*Task details*
Look through the lines below for the word "structures", and copy every line that has it.

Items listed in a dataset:

>>>

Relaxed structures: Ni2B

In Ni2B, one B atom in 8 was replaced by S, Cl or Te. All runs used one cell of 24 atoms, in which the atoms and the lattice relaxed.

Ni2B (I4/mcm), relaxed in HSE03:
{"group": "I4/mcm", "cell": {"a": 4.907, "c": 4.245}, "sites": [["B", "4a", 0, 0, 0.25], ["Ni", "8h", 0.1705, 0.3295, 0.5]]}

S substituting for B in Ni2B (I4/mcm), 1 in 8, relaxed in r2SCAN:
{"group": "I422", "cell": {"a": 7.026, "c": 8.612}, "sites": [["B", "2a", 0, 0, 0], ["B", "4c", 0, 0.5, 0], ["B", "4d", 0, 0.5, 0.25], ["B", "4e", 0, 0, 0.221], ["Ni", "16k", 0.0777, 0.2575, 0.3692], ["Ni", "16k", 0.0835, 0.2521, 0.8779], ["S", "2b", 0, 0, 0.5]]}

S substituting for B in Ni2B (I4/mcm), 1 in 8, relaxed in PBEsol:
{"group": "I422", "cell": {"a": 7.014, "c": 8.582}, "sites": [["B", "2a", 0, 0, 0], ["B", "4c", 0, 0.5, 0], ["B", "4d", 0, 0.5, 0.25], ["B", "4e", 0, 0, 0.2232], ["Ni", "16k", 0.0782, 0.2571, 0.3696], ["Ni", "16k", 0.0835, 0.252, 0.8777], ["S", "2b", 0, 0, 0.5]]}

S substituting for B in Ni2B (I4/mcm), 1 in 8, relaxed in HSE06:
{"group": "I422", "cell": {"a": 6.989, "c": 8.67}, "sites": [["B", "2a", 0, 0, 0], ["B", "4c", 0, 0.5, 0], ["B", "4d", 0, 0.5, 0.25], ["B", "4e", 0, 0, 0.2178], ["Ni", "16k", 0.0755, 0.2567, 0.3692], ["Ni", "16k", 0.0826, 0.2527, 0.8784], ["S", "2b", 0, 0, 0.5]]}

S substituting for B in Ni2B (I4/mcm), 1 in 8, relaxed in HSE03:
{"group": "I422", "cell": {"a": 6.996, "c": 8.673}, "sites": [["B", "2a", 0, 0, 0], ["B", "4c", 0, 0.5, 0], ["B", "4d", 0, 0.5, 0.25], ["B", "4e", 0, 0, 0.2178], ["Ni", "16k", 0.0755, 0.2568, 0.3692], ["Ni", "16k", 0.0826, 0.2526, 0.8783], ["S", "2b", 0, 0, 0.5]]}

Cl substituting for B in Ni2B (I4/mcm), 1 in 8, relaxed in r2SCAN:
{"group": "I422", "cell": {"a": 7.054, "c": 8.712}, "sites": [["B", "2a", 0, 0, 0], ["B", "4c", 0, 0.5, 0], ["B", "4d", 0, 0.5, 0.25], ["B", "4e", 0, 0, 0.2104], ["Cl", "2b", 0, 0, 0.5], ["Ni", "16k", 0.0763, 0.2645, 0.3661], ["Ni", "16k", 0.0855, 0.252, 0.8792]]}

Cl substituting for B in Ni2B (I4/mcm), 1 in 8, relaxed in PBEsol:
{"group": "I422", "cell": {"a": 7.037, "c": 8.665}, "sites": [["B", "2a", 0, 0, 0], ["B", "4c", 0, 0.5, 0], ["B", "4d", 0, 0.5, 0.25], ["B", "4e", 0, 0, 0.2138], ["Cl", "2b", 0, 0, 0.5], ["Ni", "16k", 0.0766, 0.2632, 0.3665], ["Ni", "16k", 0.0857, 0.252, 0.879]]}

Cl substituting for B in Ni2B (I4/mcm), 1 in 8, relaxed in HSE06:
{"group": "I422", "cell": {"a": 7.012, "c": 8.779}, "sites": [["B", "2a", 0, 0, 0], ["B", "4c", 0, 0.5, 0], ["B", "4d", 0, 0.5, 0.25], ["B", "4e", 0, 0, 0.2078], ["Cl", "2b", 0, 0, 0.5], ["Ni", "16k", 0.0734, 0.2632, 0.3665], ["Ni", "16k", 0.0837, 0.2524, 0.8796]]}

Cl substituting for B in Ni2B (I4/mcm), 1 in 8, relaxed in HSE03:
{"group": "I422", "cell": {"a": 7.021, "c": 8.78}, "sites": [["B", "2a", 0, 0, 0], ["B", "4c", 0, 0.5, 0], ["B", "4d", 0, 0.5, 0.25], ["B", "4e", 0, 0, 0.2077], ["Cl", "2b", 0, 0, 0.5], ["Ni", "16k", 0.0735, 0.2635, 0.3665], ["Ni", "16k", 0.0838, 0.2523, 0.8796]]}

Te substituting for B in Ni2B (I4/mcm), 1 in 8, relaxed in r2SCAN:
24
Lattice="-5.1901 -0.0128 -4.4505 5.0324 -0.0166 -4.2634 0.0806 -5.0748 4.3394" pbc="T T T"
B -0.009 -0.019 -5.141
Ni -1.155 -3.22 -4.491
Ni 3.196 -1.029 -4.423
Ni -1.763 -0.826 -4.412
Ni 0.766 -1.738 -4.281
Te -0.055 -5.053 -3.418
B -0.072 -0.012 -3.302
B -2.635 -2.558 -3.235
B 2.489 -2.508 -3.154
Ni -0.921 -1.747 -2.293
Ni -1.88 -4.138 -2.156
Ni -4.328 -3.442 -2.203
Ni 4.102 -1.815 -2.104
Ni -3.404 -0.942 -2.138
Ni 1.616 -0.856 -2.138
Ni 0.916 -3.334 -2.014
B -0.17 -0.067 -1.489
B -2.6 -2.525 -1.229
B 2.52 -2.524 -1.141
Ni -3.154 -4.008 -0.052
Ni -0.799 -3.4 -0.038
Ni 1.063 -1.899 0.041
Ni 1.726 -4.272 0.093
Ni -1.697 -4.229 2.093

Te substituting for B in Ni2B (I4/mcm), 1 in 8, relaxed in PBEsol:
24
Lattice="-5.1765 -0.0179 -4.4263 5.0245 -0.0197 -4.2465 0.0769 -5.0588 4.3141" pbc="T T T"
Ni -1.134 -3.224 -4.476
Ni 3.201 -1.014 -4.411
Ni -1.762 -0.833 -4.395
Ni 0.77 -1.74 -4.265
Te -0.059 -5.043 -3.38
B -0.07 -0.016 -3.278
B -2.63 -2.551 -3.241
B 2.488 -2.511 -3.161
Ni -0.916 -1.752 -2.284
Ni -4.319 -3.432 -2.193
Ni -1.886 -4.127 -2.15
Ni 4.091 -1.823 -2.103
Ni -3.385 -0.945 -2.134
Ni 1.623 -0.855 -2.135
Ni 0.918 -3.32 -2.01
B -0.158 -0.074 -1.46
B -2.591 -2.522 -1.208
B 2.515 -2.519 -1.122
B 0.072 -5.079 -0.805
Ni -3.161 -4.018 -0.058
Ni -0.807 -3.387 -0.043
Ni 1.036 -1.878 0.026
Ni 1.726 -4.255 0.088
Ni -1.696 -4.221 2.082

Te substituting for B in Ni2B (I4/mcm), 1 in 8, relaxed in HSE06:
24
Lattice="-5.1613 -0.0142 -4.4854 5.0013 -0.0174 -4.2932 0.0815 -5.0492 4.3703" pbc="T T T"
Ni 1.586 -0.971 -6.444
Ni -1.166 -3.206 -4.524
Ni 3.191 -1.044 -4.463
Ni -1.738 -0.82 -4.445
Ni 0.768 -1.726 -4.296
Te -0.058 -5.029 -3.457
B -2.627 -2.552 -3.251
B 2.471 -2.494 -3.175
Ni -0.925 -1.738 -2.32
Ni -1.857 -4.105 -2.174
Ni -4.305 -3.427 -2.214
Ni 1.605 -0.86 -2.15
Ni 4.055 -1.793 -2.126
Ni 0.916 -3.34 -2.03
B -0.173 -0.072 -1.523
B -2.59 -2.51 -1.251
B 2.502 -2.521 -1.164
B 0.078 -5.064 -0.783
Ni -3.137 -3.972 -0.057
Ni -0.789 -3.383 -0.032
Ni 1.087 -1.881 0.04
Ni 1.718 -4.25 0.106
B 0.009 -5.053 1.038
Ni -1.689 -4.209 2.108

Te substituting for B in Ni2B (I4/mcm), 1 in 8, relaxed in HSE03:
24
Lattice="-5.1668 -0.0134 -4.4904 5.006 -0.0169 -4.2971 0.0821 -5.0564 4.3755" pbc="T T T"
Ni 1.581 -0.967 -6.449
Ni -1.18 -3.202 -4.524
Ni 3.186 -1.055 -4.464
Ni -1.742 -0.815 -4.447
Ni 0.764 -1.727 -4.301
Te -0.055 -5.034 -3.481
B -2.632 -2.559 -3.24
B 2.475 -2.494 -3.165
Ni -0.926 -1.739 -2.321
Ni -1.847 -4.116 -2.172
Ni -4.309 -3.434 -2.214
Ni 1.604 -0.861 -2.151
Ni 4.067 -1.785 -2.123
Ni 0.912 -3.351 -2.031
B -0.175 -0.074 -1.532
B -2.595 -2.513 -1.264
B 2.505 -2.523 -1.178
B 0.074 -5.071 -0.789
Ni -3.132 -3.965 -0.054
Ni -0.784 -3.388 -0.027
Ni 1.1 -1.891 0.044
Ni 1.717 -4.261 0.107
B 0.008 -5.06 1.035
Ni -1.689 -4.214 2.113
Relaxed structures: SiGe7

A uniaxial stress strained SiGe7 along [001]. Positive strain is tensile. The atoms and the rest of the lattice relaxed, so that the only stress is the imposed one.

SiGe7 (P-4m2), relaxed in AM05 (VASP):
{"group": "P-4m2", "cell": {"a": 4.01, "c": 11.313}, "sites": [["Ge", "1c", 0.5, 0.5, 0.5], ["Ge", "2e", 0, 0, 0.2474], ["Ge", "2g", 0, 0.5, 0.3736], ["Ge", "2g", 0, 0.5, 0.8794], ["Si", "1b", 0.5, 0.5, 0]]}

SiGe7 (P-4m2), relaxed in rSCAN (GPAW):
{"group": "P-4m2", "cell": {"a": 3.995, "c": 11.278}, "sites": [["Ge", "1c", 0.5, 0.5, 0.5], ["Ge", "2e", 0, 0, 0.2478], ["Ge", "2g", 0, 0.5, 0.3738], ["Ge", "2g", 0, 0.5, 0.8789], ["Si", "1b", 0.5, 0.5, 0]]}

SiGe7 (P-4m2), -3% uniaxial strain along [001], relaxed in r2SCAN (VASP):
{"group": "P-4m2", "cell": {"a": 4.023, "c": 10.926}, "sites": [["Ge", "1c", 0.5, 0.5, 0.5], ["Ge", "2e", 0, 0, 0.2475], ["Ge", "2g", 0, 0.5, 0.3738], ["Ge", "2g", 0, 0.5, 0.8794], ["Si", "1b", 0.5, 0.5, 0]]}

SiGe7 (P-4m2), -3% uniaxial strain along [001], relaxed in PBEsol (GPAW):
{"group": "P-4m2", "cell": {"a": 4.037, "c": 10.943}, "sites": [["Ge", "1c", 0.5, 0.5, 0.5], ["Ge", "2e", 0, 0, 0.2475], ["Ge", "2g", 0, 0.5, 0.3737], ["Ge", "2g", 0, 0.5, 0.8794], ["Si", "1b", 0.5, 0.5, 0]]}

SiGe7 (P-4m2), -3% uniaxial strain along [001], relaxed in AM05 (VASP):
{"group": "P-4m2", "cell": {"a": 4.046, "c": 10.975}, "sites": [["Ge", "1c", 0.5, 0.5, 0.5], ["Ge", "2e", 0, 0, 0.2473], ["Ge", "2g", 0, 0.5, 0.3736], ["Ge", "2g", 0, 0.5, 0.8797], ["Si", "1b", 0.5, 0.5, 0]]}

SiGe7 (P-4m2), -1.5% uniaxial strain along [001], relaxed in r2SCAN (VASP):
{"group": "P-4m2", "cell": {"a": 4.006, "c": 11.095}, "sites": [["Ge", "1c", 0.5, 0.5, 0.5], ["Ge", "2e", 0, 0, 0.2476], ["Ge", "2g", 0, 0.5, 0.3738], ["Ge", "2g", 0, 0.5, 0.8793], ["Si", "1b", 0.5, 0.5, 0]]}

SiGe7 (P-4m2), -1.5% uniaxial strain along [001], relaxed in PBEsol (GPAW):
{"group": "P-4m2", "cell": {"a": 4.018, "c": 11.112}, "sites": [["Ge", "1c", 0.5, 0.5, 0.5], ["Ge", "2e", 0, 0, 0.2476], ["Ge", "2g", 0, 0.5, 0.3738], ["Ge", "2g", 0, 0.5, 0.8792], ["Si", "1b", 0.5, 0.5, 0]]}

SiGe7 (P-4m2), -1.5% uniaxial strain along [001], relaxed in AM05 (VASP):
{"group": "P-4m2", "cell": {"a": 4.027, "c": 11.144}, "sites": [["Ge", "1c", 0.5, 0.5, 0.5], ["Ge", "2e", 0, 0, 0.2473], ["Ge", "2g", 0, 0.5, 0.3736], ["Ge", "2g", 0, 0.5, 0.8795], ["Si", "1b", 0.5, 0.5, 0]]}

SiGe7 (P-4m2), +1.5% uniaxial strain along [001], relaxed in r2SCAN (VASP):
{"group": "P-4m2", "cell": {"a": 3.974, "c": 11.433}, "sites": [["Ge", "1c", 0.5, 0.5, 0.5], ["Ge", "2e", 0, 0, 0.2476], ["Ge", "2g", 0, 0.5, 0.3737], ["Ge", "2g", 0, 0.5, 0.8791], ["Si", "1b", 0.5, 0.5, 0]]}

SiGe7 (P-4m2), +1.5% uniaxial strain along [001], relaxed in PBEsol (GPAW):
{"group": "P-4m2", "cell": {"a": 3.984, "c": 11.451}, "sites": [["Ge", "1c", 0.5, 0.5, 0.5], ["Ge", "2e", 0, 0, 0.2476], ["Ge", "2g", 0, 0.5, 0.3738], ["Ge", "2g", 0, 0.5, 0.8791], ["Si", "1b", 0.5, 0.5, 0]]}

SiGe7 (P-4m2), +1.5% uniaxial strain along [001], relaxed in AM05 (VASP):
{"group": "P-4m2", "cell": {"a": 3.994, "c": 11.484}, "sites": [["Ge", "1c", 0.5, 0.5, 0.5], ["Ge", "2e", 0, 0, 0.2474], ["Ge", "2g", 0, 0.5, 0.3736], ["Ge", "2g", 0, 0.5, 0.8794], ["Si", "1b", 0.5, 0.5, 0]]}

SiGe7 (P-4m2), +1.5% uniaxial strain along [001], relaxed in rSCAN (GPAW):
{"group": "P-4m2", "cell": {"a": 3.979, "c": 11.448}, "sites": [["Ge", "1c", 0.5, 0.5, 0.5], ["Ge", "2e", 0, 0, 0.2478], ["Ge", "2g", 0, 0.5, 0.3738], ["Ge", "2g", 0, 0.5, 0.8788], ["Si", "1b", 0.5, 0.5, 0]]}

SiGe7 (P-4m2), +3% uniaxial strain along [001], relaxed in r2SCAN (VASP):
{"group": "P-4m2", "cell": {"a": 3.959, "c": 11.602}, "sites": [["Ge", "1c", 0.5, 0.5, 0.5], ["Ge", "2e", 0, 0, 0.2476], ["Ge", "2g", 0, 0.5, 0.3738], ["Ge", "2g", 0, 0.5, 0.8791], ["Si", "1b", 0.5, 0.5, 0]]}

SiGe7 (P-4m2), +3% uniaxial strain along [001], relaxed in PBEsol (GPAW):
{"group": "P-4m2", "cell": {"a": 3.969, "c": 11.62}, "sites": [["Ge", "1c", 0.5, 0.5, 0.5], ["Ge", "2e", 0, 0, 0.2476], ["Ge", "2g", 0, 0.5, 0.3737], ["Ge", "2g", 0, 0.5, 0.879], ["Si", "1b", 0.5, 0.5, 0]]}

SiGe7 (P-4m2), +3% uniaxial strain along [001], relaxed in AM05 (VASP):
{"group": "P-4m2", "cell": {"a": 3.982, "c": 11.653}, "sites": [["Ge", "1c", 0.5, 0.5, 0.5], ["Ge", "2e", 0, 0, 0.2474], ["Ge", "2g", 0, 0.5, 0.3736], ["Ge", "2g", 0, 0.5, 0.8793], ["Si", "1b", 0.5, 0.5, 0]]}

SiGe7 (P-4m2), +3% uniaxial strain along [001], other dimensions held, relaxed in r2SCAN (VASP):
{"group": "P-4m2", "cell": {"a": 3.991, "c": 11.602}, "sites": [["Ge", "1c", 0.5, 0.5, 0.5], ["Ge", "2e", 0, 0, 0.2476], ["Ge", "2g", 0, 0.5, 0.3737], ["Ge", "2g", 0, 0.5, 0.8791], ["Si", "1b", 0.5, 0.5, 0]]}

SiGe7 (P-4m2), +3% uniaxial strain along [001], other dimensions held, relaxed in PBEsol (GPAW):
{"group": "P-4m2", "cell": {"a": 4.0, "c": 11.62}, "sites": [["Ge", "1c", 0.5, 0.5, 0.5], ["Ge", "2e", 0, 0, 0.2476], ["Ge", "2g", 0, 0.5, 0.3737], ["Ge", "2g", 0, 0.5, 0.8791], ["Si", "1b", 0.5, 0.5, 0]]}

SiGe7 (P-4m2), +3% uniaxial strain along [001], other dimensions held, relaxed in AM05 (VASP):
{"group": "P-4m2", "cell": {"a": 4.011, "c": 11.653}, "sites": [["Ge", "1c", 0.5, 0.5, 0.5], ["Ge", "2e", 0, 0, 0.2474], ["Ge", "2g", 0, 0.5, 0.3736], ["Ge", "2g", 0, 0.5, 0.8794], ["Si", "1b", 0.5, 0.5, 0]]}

<<<

*Response below*
Relaxed structures: Ni2B
Relaxed structures: SiGe7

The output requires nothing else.